Chiaotzu: But Tien, the doctor said if your shoulders get any bigger-
Tien: [darkly] That's why we don't see him anymore.
- The Simpsons: The episode where Marge goes into bodybuilding had her obsessed with gaining muscle, despite being very muscular even for a man, due to her run-in with a mugger at the beginning of the episode. The muscle gain becomes a way for her to get rid of her feeling of helplessnes, until it becomes a goal in itself.
- The first ever Cut Away Gag in Family Guy followed a comment about how a poor self-body-image has created lots of problems, cut away to... a skinny and weak Adolf Hitler in a gym, called Das Gym, struggling with a small set of barbells and glaring angrily at a musclebound Jewish man surrounded by beautiful women.
- A long running desire of Ren from Ren and Stimpy was to get pectoral implants. In one episode he finally does...using the fat from Stimpy's butt.
- An episode of Spongebob Square Pants had Spongebob ordering inflatable muscular arms after realizing how skinny he is. Too bad for him that they don't actually increase his strength.
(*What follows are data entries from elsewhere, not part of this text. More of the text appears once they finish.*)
Computed values

CaMg4Zn in Pmma; r2SCAN meta-GGA; width of the hyperbolic range of photon energy 0.00 eV; chroma C* 1; lightness L* 91; redness a* -1; yellowness b* 0.0; least plasma energy over polarisations 3.78 eV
At the r²SCAN level, monoclinic SrIrF$_{6}$·2H$_{2}$O (P2$_{1}$/c, monoclinic) shows a V$_{zz}$(Sr) of 3.20 ×10²¹ V/m², a η$_{Q}$(Sr) of 0.34, an unsigned quadrupole coupling constant (QCC) of Sr of 23.6 MHz and a highest zero-field quadrupole resonance frequency of the Sr nuclei of 3.90 MHz.
At the r²SCAN level, monoclinic K$_{4}$Ba$_{3}$PaO$_{8}$ (C2/m, monoclinic) shows a shortest Pa–O bond length of 2.23 Å, a shortest Ba–O bond length of 2.44 Å and a shortest K–O bond length of 2.76 Å.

Calculations on cobalt gallium germanide (CoGaGe) (space group F$\bar{4}$3m) with rSCAN yield a volume of 14.5 Å³ per atom.

With GGA-PBEsol, we obtain for intermetallic SrCa$_{3}$Ag (space group Pm$\bar{3}$m) a resistivity at 300 K of 19.5 μΩ cm.

With PET-OMAD-S (machine-learned potential), we obtain for ordered Ba$_{0.25}$Ca$_{0.75}$ZnGe (space group C2/m) ([001] axis strained uniaxially by -2.4%) a volume of 22.2 Å³ per atom.

With LDA, we obtain for intermetallic ZrWFe$_{2}$ (space group P4/mmm) (remark: doubtful: it includes the strain energy of another functional's geometry) an energy of formation of -0.02 eV per atom.

Calculations on BaFeSO$_{6}$ (space group P312) with GGA-PBEsol yield an elastic constant C44 of 41.27 GPa, a largest spin moment on one atom of 1.590 μB, a Poisson's ratio (Hill average) of 0.307, a longitudinal speed of sound in a polycrystal of 6.437 km/s, a transverse speed of sound in a polycrystal of 3.395 km/s and an elastic Debye temperature of 488.4 K.

Calculations on strontium molybdenum oxide (SrMo$_{2}$O$_{4}$) (space group I4$_{1}$/amd) with r²SCAN (remark: without LO-TO splitting) yield a top optical phonon of 591 cm⁻¹.

Calculations on BiTeS (space group C2/m) ([010] axis strained uniaxially by +2.4%) with GGA-PBEsol (remark: without LO-TO splitting) yield a top optical phonon of 182 cm⁻¹.

With r²SCAN, we obtain for AgCaAlTe3 (space group P1) a highest zone-centre vibration of the computed cell of 322.5 cm⁻¹ and a hole mass (harmonic mean over directions) of 0.533 m_e.

Calculations on La$_{2}$NbAsO$_{8}$ (space group I$\bar{4}$m2) (+1% (100) biaxial strain) with GGA-PBEsol yield a static permittivity of 12.6.

Calculations on intermetallic Pt$_{2}$FePd$_{5}$ (space group I4/mmm) with PET-OMat-S (machine-learned potential) yield a bulk modulus of 149 GPa.

Calculations on intermetallic Pd$_{3}$MgCu$_{2}$ (space group P$\bar{3}$m1) with MACE-MPA-0 (machine-learned potential) yield a volume of 14.8 Å³ per atom.

With r²SCAN, we obtain for chalcopyrite AgAlS$_{2}$ a density of 3.903 g/cm³, a mean distance to the nearest neighbour of 2.333 Å, a lattice constant a of 5.723 Å, a lattice constant c of 10.34 Å and a mean distance from the Ag site to its 4 nearest neighbours of 2.564 Å. In experiments on it, the density is 3.94 g/cm³ (chalcopyrite) and a = 5.695, c = 10.26 Å (chalcopyrite).

Calculations on rocksalt VC (space group Fm$\bar{3}$m) with r²SCAN yield a volume of 8.9 Å³ per atom. In the lab, it shows a volume of 9.14 Å³/atom (diffraction).

With r²SCAN, we obtain for LuAsTe (space group P4/nmm) an energy of formation of -1.19 eV per atom.

Calculations on ordered In$_{0.25}$Al$_{0.75}$P$_{0.5}$Sb$_{0.5}$ (space group C2) (lattice parameters set to InGa$_{3}$P$_{2}$Sb$_{2}$ values) with GGA-PBEsol yield a lowest optical phonon at the zone centre (negative if imaginary) of 64.45 cm⁻¹.

With PET-OMAD-S (machine-learned potential), we obtain for Zr2Pt2GaSb (space group I-42d) (remark: without LO-TO splitting) a top optical phonon of 232 cm⁻¹.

DFT results

Within r²SCAN, Ti5(CN2)N5 [Pmmm] is found to have a mean atomic volume of 12 Å³/atom.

First-principles data

Task: estimate the DFT-PBEsol result for AlGaV2Se8 (C2).
Answer: cell volume per atom 25 Å3/atom

Task: estimate the DFT (LDA) result for a 2D form of PbGeO2 (#7) (thickness 1 layer).
Answer: calculated Eg (direct) 2.849 eV

Q: What does DFT-r2SCAN give for neutral interstitial silicon (Si_i) in SnSi5C4Ge2 (#1) (supercell of 24 atoms)?
A: The density of electronic states g(E) within roughly 0.4 eV on either side of the Fermi level is 0.110 states/eV per atom.

Task: estimate the DFT-r2SCAN result for the (100) surface of C54 TiSi2 (Fddd) (7.2 Å film).
Answer: density of electronic states g(E) within roughly 0.2 eV on either side of the Fermi level 0.572 states/eV per atom

Task: estimate the DFT-PBE result for an Ag3Pd(111) slab (#221) (d_slab = 9.4 Å).
Answer: average nearest-neighbor distance 2.844 angstrom, slab thickness between the outermost nuclei 7.078 angstrom and shortest interatomic distance d_min 2.816 angstrom

Q: What does DFT-PBEsol give for Ge substituting for Al (next to 9 Al and 3 Cu) in CuAl3 (C2/m) (1 in 27)?
A: The density of electronic states g(E) within roughly 0.4 eV on either side of the Fermi level is 0.354 states/eV per atom.

Q: What does SevenNet-l3i5 (machine-learned potential) give for MnP-type IrSi?
A: The cell volume per atom is 14 Å3/atom.
When it is measured, the volume is 13.99 Å³/atom (diffraction).

Task: estimate the PET-OMat-S (machine-learned potential) result for a tungsten dopant on a molybdenum site (W_Mo) in TaMoS4 (#187) (substitution level 1/4) (remark: doubtful: it includes the strain energy of another functional's geometry).
Answer: substitution energy 0.2 eV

CoNiSi2 (P21/m) (2 + 2 superlattice) was studied in GGA-PBEsol, where its average distance between Ni and its 10 nearest neighbours equals 2.471 angstrom and its average distance between Co and its 10 nearest neighbours equals 2.469 angstrom.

NaVMoO₆ (P3) by r2SCAN, harmonic -> r2SCAN-calculated lowest optical vibrational frequency at Γ (minus sign for imaginary modes) 157 cm^-1, highest q = 0 phonon frequency from the analytic part of the r2SCAN dynamical matrix 880 cm^-1, r2SCAN minimum phonon frequency ω_min over cell-doubling modes (< 0 if imaginary) 52 cm^-1, softest unstable phonon frequency calculated with the r2SCAN functional (negative, or 0 if there is none) 0 cm^-1, maximum phonon frequency (r2SCAN) 902 cm^-1, mean vibrational frequency from the r²SCAN functional 394 cm^-1
CaSnN₂ (Pna2₁) by r²SCAN -> magnetic moment 0.0 μB per atom
Tc₃Ge₇ (Cmcm), without spin polarization by r²SCAN -> average volume per atom 16 Å^3/atom
KBeAs (P6₃/mmc) by HSE06 -> theoretical smallest valence-to-conduction band separation at the same k-point 1.83 eV
Na₂TiO₃ (C2/m) by r²SCAN -> ΔH_f -2.7 eV atom⁻¹; vs observed: Na2TiO3 (phase not stated): formation enthalpy = -1591.2 kJ/mol (298 K)
YThSb2Te2 (P4mm) by r2SCAN+rVV10 -> average volume per atom 29 Å^3/atom
Ba₂CaI₃Br₃ (P6̄2m) by r2SCAN, of the electrons alone, at long wavelengths -> Δn 0.019, refraction index 2.012
Zr₇NbGa₄ (P3̄m1) by PBEsol -> crystal density 7.38 g/cm3, DOS(E_F) 0.73 per eV per atom
Lu₄S₅ (I4/m) by PBEsol -> magnetic moment 0.0 μB per atom
CsKPt (P63/mmc) by r2SCAN+rVV10 -> magnetic moment 0.0 μB per atom
RbIrTe₂ (R3̄m), temperature: 300 by self-consistent phonons (a learned potential corrected by r2SCAN+rVV10, on DFT's structure as the potential relaxed it when warm) -> lowest static phonon frequency in the supercell at room temperature (SCPH, r2SCAN-corrected potential) 26 cm^-1, SCPH static frequency of the lowest cell-doubling phonon at room temperature with an r2SCAN-corrected MLIP 26 cm^-1, static frequency of the lowest Γ-point optical phonon at room temperature from SCPH with an r2SCAN-corrected potential 64 cm^-1, static frequency of the softest zone-centre optic mode, when that mode is polar, from SCPH at room temperature using an r²SCAN-corrected interatomic potential 64 cm^-1, anharmonicity score σ^A at room temperature from SCPH using an r2SCAN+rVV10-corrected MLIP 0.19, equilibrium volume at room temperature (SCPH, r2SCAN-corrected MLIP) 29.22 Å^3/atom
KMgP (P4/nmm) by HSE06 -> theoretical smallest valence-to-conduction band separation at the same k-point 2.63 eV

- A very early episode of South Park features Cartman winning an essay contest and getting to be on TV. It's Played for Laughs when he sees a commercial advertising a weight gain supplement, and worries that he's too thin when the commercial asks the viewer if they're tired of being a 90-pound weakling (with Cartman estimating that he weighs about 90 pounds - in a third-grader's frame). He gets a supply of the supplement, and bulks up to Jabba the Hutt-like levels. He thinks he looks awesome, but anyone else who sees him just says "Goddamn, that's a big fat ass!"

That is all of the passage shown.